■ Instructions for the task ■
From the entries, filter out every line that lacks "cubic" and copy the rest.

■ Stored items ■
----

DFT results

Compound, Symmetry, Theory, mh* (harmonic average over directions) [m_0]
SrAu2Se2, C2/c, LDA, 0.752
DFT results

Within LAK, neutral interstitial silicon in hafnium ruthenium silicide (Hf₂RuSi₂) (space group P4/mbm, no. 127) (30 atoms/cell) is found to have a density of states within about 0.4 eV of the Fermi energy of 0.342 states/eV per atom.

RhIn₂ intermetallic (space group P6̄2m, no. 189) was studied in HISS, where its calculated band gap equals 0.00 eV.

The (100) surface of hafnium zirconium oxide (Hf₂ZrO) (space group Pnna, no. 52) (film thickness 8.3 Å) was studied in r²SCAN, where its γ_surf equals 2.60 J/m^2.

The (112̄0) surface of lithium peroxide (space group P6̄m2, no. 187) (film thickness 9.3 Å) was studied in r²SCAN, where its ionisation energy equals 4.08 eV.

Within PET-OMat-S (machine-learned potential), Ti6PtGe2 (space group P-62m) (remark: without LO-TO splitting) is found to have a highest phonon wavenumber at q = 0 (without LO–TO splitting) of 289 1/cm.

Within r2SCAN+D3(BJ)-ATM, WPd6Zn (space group P4/mmm) is found to have a density of states within about 0.4 eV of the Fermi energy of 0.417 states/eV per atom.

Within TASK, the (112̄0) surface of InAl₃BAs₅ (space group R3m, no. 160) (film thickness 7.9 Å) is found to have an E_vac − E_CBM of 3.65 eV.

Within GGA-PBEsol, Cl substituting for Se in Cu2ZnSnSe4 (space group I-42m) (1 in 16) is found to have a calculated gap between the highest occupied and lowest unoccupied levels of 0.000 eV.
## Ia-3 Sc2O3(100) on I-42m Zr3GeO8(001)
r2SCAN+rVV10 results
work of separation: 1.79 J/m²
shortest distance across: 2.11 Å
interface dipole: -0.232 eV

## orthorhombic RuAs$_{2}$(010) covered by cubic ZnS(110), fit 3
r2SCAN+rVV10 results
work of separation: 0.452 J/m²
shortest distance across: 2.27 Å
interface dipole: -0.121 eV

## tetragonal Cu$_{2}$HgSiTe$_{4}$(001) covered by orthorhombic PtGeSe(010)
r2SCAN+rVV10 results
work of separation: 0.843 J/m²
shortest distance across: 2.37 Å
interface dipole: 0.984 eV

## ferroelectric orthorhombic HfO$_{2}$(210) covered by tetragonal TiAl$_{3}$(112)
r2SCAN+rVV10 results
remark: this method failed a lab check: work of separation
work of separation: 1.67 J/m²

## cubic InP(110) covered by orthorhombic Ba$_{2}$PdF$_{6}$(100), fit 2
r2SCAN+rVV10 results
work of separation: 0.880 J/m²
shortest distance across: 2.20 Å
interface dipole: -0.991 eV

## orthorhombic SrCaSi(001) covered by body-centered cubic Na(100), fit 3
r2SCAN+rVV10 results
remark: this method failed a lab check: work of separation
work of separation: 0.625 J/m²

## Fm-3m KI(100) on R-3c AlF3(01-12)
r2SCAN+rVV10 results
work of separation: 0.473 J/m²
shortest distance across: 2.40 Å
interface dipole: -2.30 eV

## monoclinic HgCdO$_{2}$(100) covered by Mn5Si3-type Y$_{5}$Si$_{3}$(10$\bar{1}$0)
r2SCAN+rVV10 results
remark: this method failed a lab check: work of separation
work of separation: 4.29 J/m²

## RuAl(110) on MgO(001) (rock salt structure)
r2SCAN+rVV10 results
remark: this method failed a lab check: a work of adhesion's change between two substrates
work of separation: 0.900 J/m²
work of adhesion (at most twice the metal's surface energy): 0.899 J/m²
contact angle: 132 degrees

## Pnnm FeP2(010) on P3221 SiO2(01-11), fit 3
r2SCAN+rVV10 results
work of separation: 0.737 J/m²
shortest distance across: 1.61 Å
interface dipole: -0.244 eV

## R-3m NaInSe2(10-14) on Fm-3m CaS(100)
r2SCAN+rVV10 results
work of separation: 0.911 J/m²
shortest distance across: 2.79 Å
interface dipole: 0.830 eV

## Pm-3m YMg(100) on P-4m2 InGaP2(100) [zincblende (110)]
r2SCAN+rVV10 results
remark: this method failed a lab check: work of separation
work of separation: 2.76 J/m²

## TeO$_{2}$(101) covered by Cu(111)
r2SCAN+rVV10 results
remark: this method failed a lab check: a work of adhesion's change between two substrates
work of separation: 0.780 J/m²
work of adhesion (at most twice the metal's surface energy): 0.780 J/m²
contact angle: 125 degrees

## cubic BeSe(100) covered by tetragonal Zr$_{3}$GeO$_{8}$(001)
r2SCAN+rVV10 results
work of separation: 2.13 J/m²
shortest distance across: 1.62 Å
interface dipole: -0.882 eV

## hexagonal BaAgP(10$\bar{1}$2) covered by C49 ZrSi$_{2}$(001)
r2SCAN+rVV10 results
remark: this method failed a lab check: work of separation
work of separation: 1.36 J/m²

## ZnO(11$\bar{2}$0) covered by Sb(0001)
r2SCAN+rVV10 results
remark: this method failed a lab check: a work of adhesion's change between two substrates
work of separation: 0.580 J/m²
work of adhesion (at most twice the metal's surface energy): 0.580 J/m²
contact angle: 21.8 degrees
RbSbOF4 in #2 / r2SCAN meta-GGA / formation energy -2.59 eV atom⁻¹
Ti3Pd3AlSi2 in #189 / r2SCAN meta-GGA / ρ_calc 6.70 g/cm^3 / ΔE vs. competing phases 43 meV atom⁻¹ / energy of cohesion 5.16 eV atom⁻¹ / total density of states (TDOS) at E_F 0.56 per eV per atom
Hf2TeO6 in Aea2 / r2SCAN meta-GGA / formation energy -2.81 eV atom⁻¹
Cs2FeF7 in #139 / HSE06 hybrid DFT / magnetic moment per atom 0.00 Bohr magnetons per atom
CsMnF4 in #55 / HSE06 hybrid DFT / calculated energy band gap 3.58 eV
Cs3Sr2MgBi3 in Cmme / r2SCAN+rVV10 / magnetic moment per atom 0.00 Bohr magnetons per atom
Y6Ni9Zn14 in #225 / r2SCAN meta-GGA / ρ_calc 7.32 g/cm^3 / energy of cohesion 3.38 eV atom⁻¹ / total density of states (TDOS) at E_F 0.573 per eV per atom
NaTl4O2I in #140 / r2SCAN+rVV10 / magnetic moment per atom 0.00 Bohr magnetons per atom
CsLaHfO4 in P4/nmm / r2SCAN meta-GGA / formation energy -3.31 eV atom⁻¹
Na2Ca3V2F12 in #8 / r2SCAN+U / ρ_calc 3.16 g/cm^3 / ΔE vs. competing phases 46 meV atom⁻¹
K3CoO4 in I-42m / r2SCAN meta-GGA / cell volume per atom 18.0 Å3/atom
AsSeI in #12 / diffusion Monte Carlo on cohesion (with LDA's fixed nodes, against r2SCAN) / DMC correction to the cohesive energy -0.05 eV atom⁻¹
Sc3As2 in #127 / GGA-PBE / cell volume per atom 19.9 Å3/atom; vs experiment: Sc3As2 (Pnma): volume = 20.49 Å³/atom (diffraction)
NiCrOF5 in #7 / r2SCAN+U+rVV10 / maximum local magnetic moment 1.73 Bohr magnetons / volume magnetization μ_0M 0.00 T / energy of the lowest non-ferromagnetic order relative to the ferromagnetic state -9 meV per magnetic atom
NaAg5I6 in #156 / HSE06+D3 / calculated energy band gap 2.73 eV
K4PbO4 in #121 / r2SCAN meta-GGA / ρ_calc 3.92 g/cm^3 / ΔE vs. competing phases 110 meV atom⁻¹ / energy of cohesion 3.25 eV atom⁻¹
GdPtAs in #186 / r2SCAN meta-GGA / calculated energy band gap 0.00 eV
copper vanadium selenide (Cu3VSe4) in #215 / r2SCAN+rVV10 / reaction energy for release of solid selenium 0.72 eV per Se atom / weight loss as selenium in the first decomposition step 37.8 %
ErMo2Si2C in #123 / r2SCAN meta-GGA / cell volume per atom 15.4 Å3/atom
MnV2F6 in #149 / the learned potential PET-OMATPES, at its own relaxed structure and not DFT's / MLIP-relaxed volume 14.65 Å3/atom / MLFF-predicted E_form after MLFF relaxation -2.818 eV atom⁻¹ / energy relative to competing phases from a machine-learning potential at its own optimized geometries 191 meV atom⁻¹
Cu3Co3O8 in P-4m2 / r2SCAN meta-GGA / magnetic moment per atom 0.00 Bohr magnetons per atom
cadmium hydroxide (Cd(OH)2) in #157 / r2SCAN+D4 / cell volume per atom 10.0 Å3/atom; vs experiment: Cd(OH)2 (Cm): volume = 9.85 Å³/atom (diffraction)
ThTa4C5 in #166, spin-restricted / r2SCAN meta-GGA / calculated energy band gap 0.00 eV
VP2O7 in #4 / r2SCAN meta-GGA / ρ_calc 2.97 g/cm^3 / ΔE vs. competing phases -6 meV atom⁻¹ / energy of cohesion 5.56 eV atom⁻¹
sodium pyrosilicate (Na6Si2O7) in #1 / r2SCAN meta-GGA / ρ_calc 2.65 g/cm^3 / ΔE vs. competing phases 63 meV atom⁻¹ / energy of cohesion 4.70 eV atom⁻¹
RbBiF4 in #164 / HSE06 hybrid DFT / cell volume per atom 18.6 Å3/atom
Mn9Cu2Al5 in #139 / r2SCAN meta-GGA / magnetic moment per atom 0.20 Bohr magnetons per atom
Li2MnO3 in #36 / r2SCAN+U / calculated energy band gap 2.67 eV; vs experiment: Li2MnO3 (C2/m): band gap = 2.17 eV (powder, diffuse reflectance)
ordered Cs0.2K0.8Cl in #12 / r2SCAN+rVV10 / cell volume per atom 35.3 Å3/atom
AgTe3 in C2 / r2SCAN meta-GGA / ρ_calc 5.97 g/cm^3 / ΔE vs. competing phases 79 meV atom⁻¹ / energy of cohesion 2.38 eV atom⁻¹ / total density of states (TDOS) at E_F 0.11 per eV per atom
Cu2Mn3F10 in #2 / r2SCAN+U / maximum local magnetic moment 4.19 Bohr magnetons / volume magnetization μ_0M 0.81 T / energy of the lowest non-ferromagnetic order relative to the ferromagnetic state -50 meV per magnetic atom
Sr2CoTcO5 in Pnma / r2SCAN+U / calculated smallest direct band-gap energy E_g,dir 1.52 eV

----

■ Exercise result ■
## orthorhombic RuAs$_{2}$(010) covered by cubic ZnS(110), fit 3
## cubic InP(110) covered by orthorhombic Ba$_{2}$PdF$_{6}$(100), fit 2
## orthorhombic SrCaSi(001) covered by body-centered cubic Na(100), fit 3
## cubic BeSe(100) covered by tetragonal Zr$_{3}$GeO$_{8}$(001)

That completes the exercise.